Natalie Elphicke’s defection to Labour has “slightly improved” the Conservatives’ odds of retaining the Dover constituency, according to Penny Mordaunt.
The Commons Leader said it was a “personal tragedy” for Ms Elphicke to switch from the Government benches to those of the Opposition just moments before Prime Minister’s Questions, although she claimed it also exposed a “pattern of behaviour” from Sir Keir Starmer.
She compared the Labour leader to a crab that selects “sedentary creatures and seaweed” to help “disguise its true form”, as she accused him of running “Operation Radish” in a bid to appear “red on the outside” to voters.
In a typically punchy Commons response to her Labour counterpart, Ms Mordaunt concluded: “The British people can see what is going on: they like their radishes in salads, not Number 10.”
“They like their radishes in salads”
Shadow Commons leader Lucy Powell had earlier welcomed Chris Webb to the Labour benches following his by-election victory in Blackpool South before welcoming the two Tory defectors, which also included former minister Dr Dan Poulter (Central Suffolk and North Ipswich).
To laughter, she said: “Our reach into previously undiscovered support is really much broader and deeper than I ever imagined.”
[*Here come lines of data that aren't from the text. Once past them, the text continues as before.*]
{"compound": "amorphous Ga-Zn oxide (Ga:Zn = 5:1)", "system": "O atom (bonded to 2 Ga and 1 Zn; 2.77 Å from the defect) at an O vacancy (charge 0; the missing O was bonded to 2 Ga and 2 Zn; nearest metals Zn at 1.6 Å, Ga at 1.6 Å, Zn at 2.2 Å, Ga at 2.3 Å and Ga at 3.2 Å)", "method": "LAK on r2SCAN geometries", "remark": "such values missed their lab check; a learned potential made the glass", "¹⁷O NMR quadrupolar coupling parameter C_Q [MHz]": 5.42}
{"compound": "amorphous phase of In-Ga-Zn-O with 3:1:2 cation stoichiometry", "system": "O atom (bonded to 2 Ga and 1 Zn; 2.26 Å from the defect) at interstitial H (charge +1; as a hydroxyl; nearest metals Zn at 2.4 Å, In at 2.5 Å, Ga at 2.6 Å, Ga at 2.9 Å and In at 2.9 Å)", "method": "HSE06 on r2SCAN geometries", "remark": "such values missed their lab check; a learned potential made the glass; includes a lasting rearrangement of the glass", "¹⁷O NMR quadrupolar coupling parameter C_Q [MHz]": 5.44}
{"compound": "amorphous In2O3", "system": "O atom (bonded to 3 In; 3.09 Å from the defect) at an O vacancy holding two H (charge 0; as two H on metals; the missing O was bonded to 4 In; nearest metals In at 2.0 Å, In at 2.1 Å, In at 2.9 Å, In at 3.2 Å and In at 3.6 Å)", "method": "LAK on r2SCAN geometries", "remark": "such values missed their lab check; a learned potential made the glass; the structure isn't a minimum in HSE06", "¹⁷O NMR quadrupolar coupling parameter C_Q [MHz]": 4.72}
{"compound": "amorphous In-Zn oxide (In:Zn = 2:1)", "system": "O atom (bonded to 3 In and 1 Zn; 3.00 Å from the defect) at interstitial H (charge +1; as a hydroxyl; nearest metals Zn at 2.3 Å, In at 2.6 Å, In at 2.6 Å, Zn at 2.6 Å and In at 2.9 Å)", "method": "r2SCAN", "remark": "such values missed their lab check; a learned potential made the glass", "¹⁷O NMR quadrupolar coupling parameter C_Q [MHz]": -2.73, "EFG asymmetry parameter η": 0.66}
{"compound": "amorphous InGaZnO4 (cooled at 3 K/ps)", "system": "O atom (bonded to 1 In and 1 Ga at 1.77 to 2.01 Å), defect-free, quenched sample 7", "method": "r2SCAN", "remark": "such values missed their lab check; a learned potential made the glass", "¹⁷O NMR quadrupolar coupling parameter C_Q [MHz]": 4.90, "EFG asymmetry parameter η": 0.72}
{"compound": "amorphous phase of In-Ga-Zn-O with 4:1:1 cation stoichiometry", "system": "O atom (bonded to 3 In and 1 Ga; 3.79 Å from the defect) at an O vacancy (charge +2; the missing O was bonded to 2 In and 2 Ga; nearest metals Ga at 2.2 Å, In at 2.3 Å, In at 2.5 Å, Ga at 2.8 Å and Zn at 3.3 Å)", "method": "r2SCAN", "remark": "such values missed their lab check; a learned potential made the glass; includes a lasting rearrangement of the glass", "¹⁷O NMR quadrupolar coupling parameter C_Q [MHz]": -2.19, "EFG asymmetry parameter η": 0.70}
{"compound": "amorphous phase of In-Ga-Zn-O with 3:1:1 cation stoichiometry", "system": "O atom (bonded to 2 In, 1 Ga and 1 Zn at 1.86 to 2.29 Å), no defects, quench #1", "method": "HSE06 on r2SCAN geometries", "remark": "such values missed their lab check; a learned potential made the glass; the sign means little, as η is near 1", "¹⁷O NMR quadrupolar coupling parameter C_Q [MHz]": -3.24}
{"compound": "amorphous phase of In-Ga-Zn-O with 2:1:3 cation stoichiometry", "system": "O atom (bonded to 2 In and 1 Ga; 2.31 Å from the defect) at an O vacancy (charge +2; the missing O was bonded to 2 In, 1 Ga and 1 Zn; nearest metals In at 2.2 Å, Ga at 2.3 Å, In at 2.3 Å, Zn at 2.9 Å and Zn at 3.4 Å)", "method": "r2SCAN", "remark": "such values missed their lab check; a learned potential made the glass; includes a lasting rearrangement of the glass", "¹⁷O NMR quadrupolar coupling parameter C_Q [MHz]": 4.36, "EFG asymmetry parameter η": 0.52}
{"compound": "amorphous phase of In-Ga-Zn-O with 1:2:1 cation stoichiometry", "system": "O atom (bonded to 1 In and 2 Ga; 2.46 Å from the defect) at interstitial H (charge -1; as a hydroxyl; nearest metals Ga at 2.5 Å, Ga at 2.6 Å, Ga at 2.9 Å, Ga at 3.0 Å and Zn at 3.2 Å)", "method": "LAK on r2SCAN geometries", "remark": "such values missed their lab check; a learned potential made the glass; metals trap two of the electrons, and in HSE06 such forms are almost never as stable as charge +1", "¹⁷O NMR quadrupolar coupling parameter C_Q [MHz]": 4.11}
{"compound": "amorphous phase of In-Ga-Zn-O with 2:2:1 cation stoichiometry", "system": "O atom (bonded to 3 In and 1 Ga at 1.88 to 2.40 Å), no defects, quench #3", "method": "LAK on r2SCAN geometries", "remark": "such values missed their lab check; a learned potential made the glass", "¹⁷O NMR quadrupolar coupling parameter C_Q [MHz]": 2.48}
{"compound": "amorphous phase of In-Ga-Zn-O with 2:1:2 cation stoichiometry", "system": "O atom (bonded to 3 In; 3.23 Å from the defect) at an O vacancy holding one H (charge -1; as H on metal; the missing O was bonded to 2 In, 1 Ga and 1 Zn; nearest metals Zn at 1.9 Å, In at 2.0 Å, In at 2.5 Å, Ga at 2.6 Å and Zn at 3.2 Å)", "method": "LAK on r2SCAN geometries", "remark": "such values missed their lab check; a learned potential made the glass; metals trap two of the electrons, and in HSE06 such forms are almost never as stable as charge +1", "¹⁷O NMR quadrupolar coupling parameter C_Q [MHz]": 4.64}
{"compound": "amorphous In-Ga-O with In:Ga = 3:1", "system": "O atom (bonded to 4 In at 2.10 to 2.26 Å), no defects, quench #3", "method": "HSE06 on r2SCAN geometries", "remark": "such values missed their lab check; a learned potential made the glass", "¹⁷O NMR quadrupolar coupling parameter C_Q [MHz]": -1.70}
{"compound": "amorphous phase of In-Ga-Zn-O with 5:1:6 cation stoichiometry", "system": "O atom (bonded to 1 In, 1 Ga and 2 Zn; 2.84 Å from the defect) at an O vacancy holding one H (charge -1; as H on metal; the missing O was bonded to 1 In, 1 Ga and 2 Zn; nearest metals Zn at 1.9 Å, Ga at 1.9 Å, In at 2.2 Å, Zn at 2.3 Å and Zn at 3.4 Å)", "method": "r2SCAN", "remark": "such values missed their lab check; a learned potential made the glass; it may ionize in a larger cell; metals trap two of the electrons, and in HSE06 such forms are almost never as stable as charge +1", "¹⁷O NMR quadrupolar coupling parameter C_Q [MHz]": 4.24, "EFG asymmetry parameter η": 0.57}
{"compound": "am-Ga₂O₃", "system": "O atom (bonded to 3 Ga; 2.66 Å from the defect) at an O vacancy holding two H (charge 0; as two H on metals; the missing O was bonded to 3 Ga; nearest metals Ga at 1.7 Å, Ga at 1.9 Å, Ga at 2.1 Å, Ga at 2.9 Å and Ga at 3.2 Å)", "method": "HSE06 on r2SCAN geometries", "remark": "such values missed their lab check; a learned potential made the glass", "¹⁷O NMR quadrupolar coupling parameter C_Q [MHz]": 4.01}
{"compound": "amorphous In-Ga-Zn oxide (In:Ga:Zn = 1:3:2)", "system": "O atom (bonded to 1 In and 2 Ga at 1.85 to 2.21 Å), defect-free, quenched sample 2", "method": "LAK on r2SCAN geometries", "remark": "such values missed their lab check; a learned potential made the glass", "¹⁷O NMR quadrupolar coupling parameter C_Q [MHz]": 4.98}
{"compound": "amorphous In-Zn-O with In:Zn = 1:1", "system": "O atom (bonded to 2 In and 1 Zn; 2.89 Å from the defect) at an O vacancy (charge +2; the missing O was bonded to 3 In and 1 Zn; nearest metals In at 2.1 Å, Zn at 2.5 Å, In at 2.6 Å, In at 2.6 Å and In at 3.5 Å)", "method": "HSE06 on r2SCAN geometries", "remark": "such values missed their lab check; a learned potential made the glass; includes a lasting rearrangement of the glass", "¹⁷O NMR quadrupolar coupling parameter C_Q [MHz]": 6.03}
First-principles data

Q: What does r²SCAN give for the Ta-Mn-In compound Ta$_{2}$MnIn (P4/mmm)?
A: The computed band gap is 0.0 eV.

Task: estimate the LAK result for Cd2MgS3 (Cc).
Answer: computed band gap 2.6 eV

Q: What does HISS give for PdSeO$_{3}$ (C2/m)?
A: The computed band gap is 3.6 eV.
Measurements on PdSeO3 (P21/m) find an optical gap of 2.71 eV (nanostructure, 2 layers, UV-vis absorption).

Task: estimate the GGA-PBEsol result for the Zr-Rh-Zn compound ZrRh$_{3}$Zn$_{2}$ (P-3m1).
Answer: computed band gap 0.0 eV

Task: estimate the r2SCAN+rVV10 result for potassium lead tungsten oxide (K$_{2}$PbW$_{2}$O$_{8}$) (R-3m).
Answer: computed band gap 4.3 eV

Q: What does r²SCAN give for vanadium hafnium niobium carbide (VHfNbC$_{3}$) (P3m1)?
A: The computed band gap is 0.0 eV.

Task: estimate the HSE06+D3 result for a two-dimensional crystal of Bi$_{2}$S$_{2}$Te (R3m) (1L).
Answer: computed band gap 1.6 eV

Task: estimate the PBEsol+SOC result for a (11-20)-oriented surface of strontium rhodium fluoride (SrRhF$_{6}$) (R-3m) (3.6 Å thick).
Answer: computed band gap 0.2 eV

Q: What does HSE06 give for the (11-20) surface of Zr4GeC2S (P-6m2) (6.7 Å film)?
A: The computed band gap is 0.0 eV.

Q: What does PBEsol+DMFT give for 1T-VS$_{2}$ (P-3m1)?
A: The computed band gap is 0.0 eV.

Q: What does SG4 give for a sheet of PtTe2 (P63mc) (3 layers)?
A: The computed band gap is 0.0 eV.
Experiment gives PtTe2 (1T monolayer, P-3m1) a band gap of 0.51 eV (monolayer, film, scanning tunneling spectroscopy).

Task: estimate the HSE06 result for Cu5Pd3Sn3 (Cm).
Answer: computed band gap 0.0 eV

Task: estimate the HSEsol result for Pd2AgCuIn (R3m).
Answer: computed band gap 0.0 eV

Task: estimate the PBEsol+DMFT result for the (11-20) surface of Ni2AuInSb (P3m1) (8.5 Å film).
Answer: computed band gap 0.0 eV

Task: estimate the vdW-DF3-opt2 result for a (11-20)-oriented surface of In-Ga-Bi compound InGa$_{4}$Bi (P6/mmm) (9.5 Å thick).
Answer: computed band gap 0.0 eV

Task: estimate the r2SCAN+rVV10 result for ordered Mn$_{3}$Si$_{0.25}$Ge$_{0.75}$ (Pm-3m).
Answer: computed band gap 0.0 eV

Ms Powell said she understood Tory MPs had been given a briefing about “how they didn’t really lose the local elections after all”, adding: “Perhaps we could have a debate on what the local election results are telling us; it might help inject a bit of reality into their thinking because you can’t cure something if you’re in complete denial about it.”
The Labour frontbencher said Prime Minister Rishi Sunak has his “fingers in his ears” and is “ploughing on as if everything is fine”, telling MPs: “People are crying out for change.
“But the only thing that doesn’t seem to ever change is that every time he faces the electorate he loses. That’s not going to change, is it?”
“Personal tragedy”
Ms Mordaunt, in a nod to criticism among the Labour movement over Ms Elphicke’s defection, said: “I do hope the honourable member for Dover is being made to feel very welcome indeed in her new party.
“Whilst I’m buoyed up at the news that our odds on retaining Dover have actually slightly improved since yesterday – true – I think it is a personal tragedy for the honourable lady for Dover, as it was for the honourable member for Central Suffolk last week.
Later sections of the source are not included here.